== WHAT THE TASK ASKS ==
Of the entries below, return exactly those lines that fall between the one containing "O 5.821 11.326 11.719" and the one containing "H 2.974 2.492 15.245", the two end lines included.

━━━━━ RECORDS TO USE ━━━━━

O 8.137 10.343 11.099
O 1.986 1.906 11.213
O 0.303 11.827 11.37
O 6.418 7.951 11.497
O 1.747 4.568 11.584
Si 1.15 6.09 11.649
O 5.821 11.326 11.719
Si 11.363 10.647 11.823
O 3.999 9.218 11.88
O 11.686 6.037 12.238
O 8.092 6.089 12.174
O 2.707 11.556 12.262
O 10.719 1.867 12.444
O 7.062 2.857 12.435
O 0.126 9.388 12.435
O 1.876 7.184 12.623
O 10.29 11.314 12.853
Si 3.335 10.225 12.96
Si 1.063 8.419 13.336
Si 5.89 11.356 13.375
Si 10.22 0.756 13.509
H 2.665 3.248 13.684
Si 8.382 6.443 13.741
H 7.398 9.674 13.665
O 8.686 1.151 13.842
Si 7.286 1.965 13.785
O 6.125 0.846 13.882
Si 11.466 6.168 13.871
O 8.272 8.071 13.929
O 2.241 9.41 13.86
O 7.172 10.577 13.949
O 4.508 10.727 13.937
O 9.895 6.029 14.164
O 0.03 7.641 14.335
H 1.417 2.252 14.443
C 2.208 2.982 14.638
H 7.166 4.769 14.622
O 0.216 5.01 14.623
H 3.22 6.083 14.639
O 7.294 5.731 14.683
H 8.794 8.415 14.666
O 11.056 0.842 14.882
O 7.155 3.002 15.011
H 10.704 9.692 14.96
H 1.435 11.417 15.13
H 2.974 2.492 15.245
Si 1.521 4.479 15.499
C 2.799 5.831 15.615
H 9.267 10.441 15.675
C 10.332 10.231 15.833
H 6.419 9.264 15.92
H 2.381 6.744 16.048
H 5.765 7.638 16.127
C 1.047 11.631 16.126
Si 11.249 11.832 16.118
H 9.893 2.821 16.308
H 3.627 5.511 16.255
H 1.709 0.507 16.477
H 9.319 4.475 16.544
H 7.777 0.424 16.564
C 5.96 8.583 16.639
Si 7.46 2.888 16.656
H 10.424 9.57 16.699
H 1.359 10.815 16.782
C 9.212 3.445 16.891
H 5 9.016 16.937
H 6.117 0.842 16.983
C 7.163 1.116 17.148
H 0.096 3.291 17.111
H 6.362 5.037 17.087
C 0.884 4.042 17.192
H 5.219 3.698 17.311
C 6.248 4.025 17.482
Cl 8.722 7.237 17.501
H 0.459 4.913 17.695
C 10.891 0.492 17.756
H 9.816 0.668 17.803
H 1.677 3.638 17.826
H 9.526 3.408 17.937
H 11.399 1.427 17.997
Si 7.042 8.327 18.121
H 8.27 10.475 18.083
H 7.39 0.955 18.204
H 10.957 11.811 18.54
H 6.418 4.06 18.561
C 7.692 9.922 18.824
H 5.757 6.419 19.043
H 6.865 10.559 19.147
C 6.19 7.336 19.445
H 8.335 9.735 19.687
H 5.38 7.927 19.881
H 6.88 7.066 20.246

Relaxed structures: Pt4S4Se3Te

One point defect at a time was put into Pt4S4Se3Te: S vacancy (site 4 of 4); H interstitial. The perfect cell has 36 atoms. Its lattice was held, and the atoms relaxed.

Pt4S4Se3Te (P3m1), relaxed in r2SCAN+rVV10:
{"group": "P3m1", "cell": {"a": 3.674, "c": 20.966}, "sites": [["Pt", "1c", "2/3", "1/3", 0.0258], ["Pt", "1c", "2/3", "1/3", 0.2516], ["Pt", "1c", "2/3", "1/3", 0.4931], ["Pt", "1c", "2/3", "1/3", 0.7359], ["S", "1a", 0, 0, 0.196], ["S", "1b", "1/3", "2/3", 0.0843], ["S", "1b", "1/3", "2/3", 0.3071], ["S", "1b", "1/3", "2/3", 0.5496], ["Se", "1a", 0, 0, 0.4307], ["Se", "1a", 0, 0, 0.6727], ["Se", "1b", "1/3", "2/3", 0.7996], ["Te", "1a", 0, 0, 0.9535]]}

A neutral S vacancy (site 4 of 4) in Pt4S4Se3Te (P3m1), 36-atom cell, relaxed in r2SCAN+rVV10:
{"group": "P31m", "cell": {"a": 6.363, "c": 20.966}, "sites": [["Pt", "3c", 0, 0.6657, 0.732], ["Pt", "3c", 0, 0.6661, 0.2551], ["Pt", "3c", 0, 0.6665, 0.0256], ["Pt", "3c", 0, 0.6671, 0.4926], ["S", "1a", 0, 0, 0.0844], ["S", "1a", 0, 0, 0.3116], ["S", "2b", "1/3", "2/3", 0.0843], ["S", "2b", "1/3", "2/3", 0.3104], ["S", "2b", "1/3", "2/3", 0.5492], ["S", "3c", 0, 0.3329, 0.1994], ["Se", "1a", 0, 0, 0.7948], ["Se", "2b", "1/3", "2/3", 0.7961], ["Se", "3c", 0, 0.3226, 0.4325], ["Se", "3c", 0, 0.3302, 0.6685], ["Te", "3c", 0, 0.3331, 0.9533]]}

A neutral S vacancy (site 4 of 4) in Pt4S4Se3Te (P3m1), 36-atom cell, relaxed in rVV10:
{"group": "P31m", "cell": {"a": 6.509, "c": 20.616}, "sites": [["Pt", "3c", 0, 0.6654, 0.7352], ["Pt", "3c", 0, 0.6657, 0.254], ["Pt", "3c", 0, 0.6662, 0.0223], ["Pt", "3c", 0, 0.6671, 0.4946], ["S", "1a", 0, 0, 0.0829], ["S", "1a", 0, 0, 0.3127], ["S", "2b", "1/3", "2/3", 0.0827], ["S", "2b", "1/3", "2/3", 0.3109], ["S", "2b", "1/3", "2/3", 0.5527], ["S", "3c", 0, 0.332, 0.1967], ["Se", "1a", 0, 0, 0.7998], ["Se", "2b", "1/3", "2/3", 0.8013], ["Se", "3c", 0, 0.32, 0.4324], ["Se", "3c", 0, 0.3301, 0.6692], ["Te", "3c", 0, 0.3327, 0.9478]]}

A neutral H interstitial in Pt4S4Se3Te (P3m1), 36-atom cell, relaxed in r2SCAN+rVV10:
{"group": "P31m", "cell": {"a": 6.363, "c": 20.966}, "sites": [["H", "1a", 0, 0, 0.1361], ["Pt", "3c", 0, 0.6596, 0.0177], ["Pt", "3c", 0, 0.6664, 0.7328], ["Pt", "3c", 0, 0.6666, 0.4942], ["Pt", "3c", 0, 0.6668, 0.2566], ["S", "1a", 0, 0, 0.0714], ["S", "1a", 0, 0, 0.3116], ["S", "1a", 0, 0, 0.5507], ["S", "2b", "1/3", "2/3", 0.0771], ["S", "2b", "1/3", "2/3", 0.312], ["S", "2b", "1/3", "2/3", 0.5507], ["S", "3c", 0, 0.334, 0.2007], ["Se", "1a", 0, 0, 0.7966], ["Se", "2b", "1/3", "2/3", 0.7964], ["Se", "3c", 0, 0.333, 0.6698], ["Se", "3c", 0, 0.3331, 0.432], ["Te", "3c", 0, 0.3296, 0.9442]]}

A neutral H interstitial in Pt4S4Se3Te (P3m1), 36-atom cell, relaxed in rVV10:
{"group": "P31m", "cell": {"a": 6.509, "c": 20.616}, "sites": [["H", "1a", 0, 0, 0.137], ["Pt", "3c", 0, 0.6591, 0.0157], ["Pt", "3c", 0, 0.6662, 0.7353], ["Pt", "3c", 0, 0.6665, 0.495], ["Pt", "3c", 0, 0.6668, 0.2554], ["S", "1a", 0, 0, 0.0707], ["S", "1a", 0, 0, 0.3121], ["S", "1a", 0, 0, 0.5532], ["S", "2b", "1/3", "2/3", 0.077], ["S", "2b", "1/3", "2/3", 0.3127], ["S", "2b", "1/3", "2/3", 0.5533], ["S", "3c", 0, 0.3354, 0.198], ["Se", "1a", 0, 0, 0.8013], ["Se", "2b", "1/3", "2/3", 0.801], ["Se", "3c", 0, 0.3328, 0.67], ["Se", "3c", 0, 0.3332, 0.4307], ["Te", "3c", 0, 0.33, 0.9401]]}
O 7.378 2.777 18.603
Al 0.859 9.621 18.705
Al 2.511 1.114 18.773
O 1.428 2.615 18.814
O 10.056 3.482 19.035
Al 2.765 6.987 18.962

━━━━━

== OUTPUT OF THE EXERCISE ==
O 5.821 11.326 11.719
Si 11.363 10.647 11.823
O 3.999 9.218 11.88
O 11.686 6.037 12.238
O 8.092 6.089 12.174
O 2.707 11.556 12.262
O 10.719 1.867 12.444
O 7.062 2.857 12.435
O 0.126 9.388 12.435
O 1.876 7.184 12.623
O 10.29 11.314 12.853
Si 3.335 10.225 12.96
Si 1.063 8.419 13.336
Si 5.89 11.356 13.375
Si 10.22 0.756 13.509
H 2.665 3.248 13.684
Si 8.382 6.443 13.741
H 7.398 9.674 13.665
O 8.686 1.151 13.842
Si 7.286 1.965 13.785
O 6.125 0.846 13.882
Si 11.466 6.168 13.871
O 8.272 8.071 13.929
O 2.241 9.41 13.86
O 7.172 10.577 13.949
O 4.508 10.727 13.937
O 9.895 6.029 14.164
O 0.03 7.641 14.335
H 1.417 2.252 14.443
C 2.208 2.982 14.638
H 7.166 4.769 14.622
O 0.216 5.01 14.623
H 3.22 6.083 14.639
O 7.294 5.731 14.683
H 8.794 8.415 14.666
O 11.056 0.842 14.882
O 7.155 3.002 15.011
H 10.704 9.692 14.96
H 1.435 11.417 15.13
H 2.974 2.492 15.245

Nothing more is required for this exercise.